The architecture has hybrid approach where data can be stored in both SRAM and DRAM, to avoid storing excessive data on-chip as well as avoiding multiple DRAM accesses by storing enough intermediate data in SRAM.
- It’s organised as 16 banks (91.5 KiB each), each capable of 128 bit read or write per cycle.
- Any port can access any bank, but one at a time. If there’s a conflict, remaining ports are forced to wait.
- Some ports (6 ports) have multiple clients attached to them via mux, only one client can access it at a time and remaining will be forced to wait.
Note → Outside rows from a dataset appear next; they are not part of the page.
| Formula | Space group | Case | Functional | Remark | Result |
|---|---|---|---|---|---|
| AlBAs2 | P-4m2 | -1.5% biaxial strain in the (001) plane | r²SCAN | - | volume 18 Å3/atom |
| gamma-indium monoselenide | R3m | +2.4% biaxial strain in the (0001) plane, other dimensions held | r²SCAN+D3(BJ) | - | energy relative to the unstrained structure 9.291 meV/atom; average in-plane stress (tensile positive) 2.037 GPa |
| LiLuSTe | P3m1 | - | r²SCAN | without LO-TO splitting | highest phonon wavenumber at q = 0 (without LO–TO splitting) 384 1/cm |
| Ga3Al2N4P | R3m | +0.5% biaxial strain in the (10-10) plane | PBEsol | - | lowest zone-centre optic mode frequency (negative when imaginary) 64.27 1/cm |
| LuSi2SrZn2 | P-3m1 | - | LDA | - | volume 20 Å3/atom |
| CuIrMg4 | I422 | - | HSE06 | - | volume 18 Å3/atom |
| barium zinc oxysulfide | P6_3mc | - | PBEsol+D3(BJ) | - | lowest zone-centre optic mode frequency (negative when imaginary) 58.83 1/cm |
| ordered In0.5Al0.5P | P-4m2 | at 1.5 GPa | PBEsol | - | volume 22 Å3/atom |
| Al3AsGaN3 | Cm | - | r²SCAN+SOC | - | volume 13 Å3/atom |
| Au2LiSn | Fm-3m | - | PBEsol | - | electronic density of states near the Fermi level (within about 0.2 eV) 0.285 states/eV per atom; direction-averaged Drude plasma frequency 6.846 eV; ρ × λ (directional average) 11.24 10⁻¹⁶ Ω m² |
| ordered HgSe0.8Te0.2 | R3m | - | PBEsol | - | K_0 49 GPa |
| CdZn2SSe2 | Imm2 | - | PBEsol | - | volume 23 Å3/atom |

Crystal  Case  Functional  Lowest optical phonon frequency at Γ (imaginary shown as negative) [cm^-1]
V2AlC MAX phase  (11-20) plane strained biaxially by -1.5%, remaining dimensions unchanged  PBEsol  116.5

Computed values

tetragonal Mg2CdZnSe4 (space group I-42m, No. 121) was studied in DFT (r2SCAN), where its volume equals 25.9 Å³ per atom.
Within DFT (r2SCAN), orthorhombic HfRh5 (space group Cmmm, No. 65) (at 2 GPa) is found to have a density of states within about 0.2 eV of the Fermi level of 1.050 states/eV per atom.
Within DFT (PBEsol), monoclinic Ru2CuAl6 (space group C2/m, No. 12) (+2.4% uniaxial deformation along [100]) is found to have a density of states within about 0.2 eV of the Fermi level of 0.218 states/eV per atom, an energy relative to the unstrained cell of 4.451 meV/atom and a uniaxial stress, positive in tension of 4.183 GPa.
BaReF6 (space group R-3m) was studied in DD-RSH-CAM, where its calculated band gap equals 7.69 eV.
Within hybrid DFT (HSE06), orthorhombic ZrTiCu (space group Cmmm, No. 65) is found to have a formation energy of -0.07 eV per atom.
trigonal Ga6Te2Se3S (space group P3m1, No. 156) was studied in DFT (LDA), where its calculated band gap equals 0.28 eV.
tetragonal CaLaAuGa (space group P4_2/mmc, No. 131) was studied in DFT (r2SCAN), where its density equals 7.210 g/cm³ and its mean distance to the nearest neighbour equals 3.220 Å.
tetragonal CaMnO2 (space group P4/mmm, No. 123) (↑↑↓↓ spin order) was studied in optPBE-vdW, where its density of states within about 0.4 eV of the Fermi level equals 0.248 states/eV per atom, its largest spin moment on one atom equals 3.163 μB and its energy relative to the parallel start equals -24.66 meV per Mn atom.
orthorhombic Gd2Pd3Pb2 (space group Pbam, No. 55) was studied in PBE+U, where its formation energy equals -0.53 eV per atom.
Within PET-OMat-S (machine-learned potential), orthorhombic VSnS3Se (space group Ima2, No. 46) ((001) plane strained biaxially by +1%) is found to have an energy relative to the unstrained cell of 0.701 meV/atom and a mean in-plane stress, positive in tension of 0.469 GPa.
trigonal RbAlSe2O8 (space group P-3m1, No. 164) (at 4 GPa) was studied in DFT (r2SCAN), where its electron effective mass equals 0.50 electron masses.
Ta3Tl2S6 (space group R32) was studied in PET-MAD-S 1.6 (machine-learned potential), where its elastic constant C44 equals 14.80 GPa, its Poisson's ratio (Hill average) equals 0.275, its longitudinal speed of sound in a polycrystal equals 3.509 km/s, its transverse speed of sound in a polycrystal equals 1.953 km/s and its elastic Debye temperature equals 231.0 K.
tetragonal La2Pt4InPb3 (space group P-4m2, No. 115) was studied in AM05, where its density of states within about 0.2 eV of the Fermi level equals 0.591 states/eV per atom.
Cu2Sn (space group P63/mmc) was studied in DFT (r2SCAN), where its density equals 8.681 g/cm³, its mean distance to the nearest neighbour equals 2.627 Å, its lattice constant a equals 4.441 Å, its lattice constant c equals 5.506 Å and its mean distance from the Sn site to its 11 nearest neighbours equals 2.787 Å.
monoclinic Pb7S5Se2 (space group C2/m, No. 12) was studied in DFT (r2SCAN) (remark: doubtful), where its hole mass (harmonic mean over directions) equals 0.148 m_e.
Within TM, tetragonal NiCuAl2 (space group P4/mmm, No. 123) ((001) plane strained biaxially by -1%) is found to have a volume of 12.1 Å³ per atom.
triclinic Ag4Zn2Si2SeSTe6 (space group P1, No. 1) (same cell size and shape as Ag4Cd2Si2SeSTe6) was studied in PBE0 (remark: doubtful), where its calculated smallest direct gap equals 1.319 eV.
monoclinic Sr2IrZn (space group P2_1/m, No. 11) was studied in DFT (r2SCAN), where its volume equals 27.8 Å³ per atom.
monoclinic C8H7NTe2 (space group P2_1, No. 4) was studied in HSE06+D3, where its density equals 2.511 g/cm³, its mean distance to the nearest neighbour equals 1.213 Å, its lattice constant a equals 4.155 Å, its lattice constant b equals 7.522 Å, its lattice constant c equals 15.76 Å and its β of the conventional cell equals 90.34 °.
monoclinic NiPtAg4Cu10 (space group Pm, No. 6) (-1.5% uniaxial deformation along [001]) was studied in r²SCAN+SOC, where its density of states within about 0.4 eV of the Fermi level equals 0.374 states/eV per atom.
Within optB88-vdW, rhombohedral perovskite LaNiO3 (+1.2% uniaxial deformation along [1-100]) (remark: doubtful: the differences between the cells may be largely numerical noise or rounding) is found to have a density of states within about 0.2 eV of the Fermi level of 0.315 states/eV per atom.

Functionalities supported by the ports:
- 128 bit read-write.
- Narrow reads, implemented by simply reading 128 bits and discarding unwamted bits, hence uses same BW as normal read.
- Narrow writes, implemented by read-modify-write operation, blocking port as well as the bank for 5 cycles, hence uses 5 times of the write bandwidth.
- Atomics (operations executed as one uninterrupted task) are implemented as read-modify-write opetations, and block the port and the corresponding bank for 5 cycles. This function is exposed to NoC and ThCon.
- Near memory accumulate (4x FP32 or INT32, sign-magniture with saturation, or 8x FP16, BF16) is implemented as atomic read-modify-write operation, or non-atomic operation. If non-atomic, then it blocks the prot and bank for only 2 cycles, but users have to ensure overlapping operations are not targetting overlapping addresses in the banks. This function is exposed to packers.
The physical placement of DRAM controllers are exploited by default, using “interleaved” mode where data is distributed across all available controllers to balance performance. For specific operations, the data can be stored in “sharded” mode where tensors are distributed across multiple Tensix cores. We’ll see them in detail.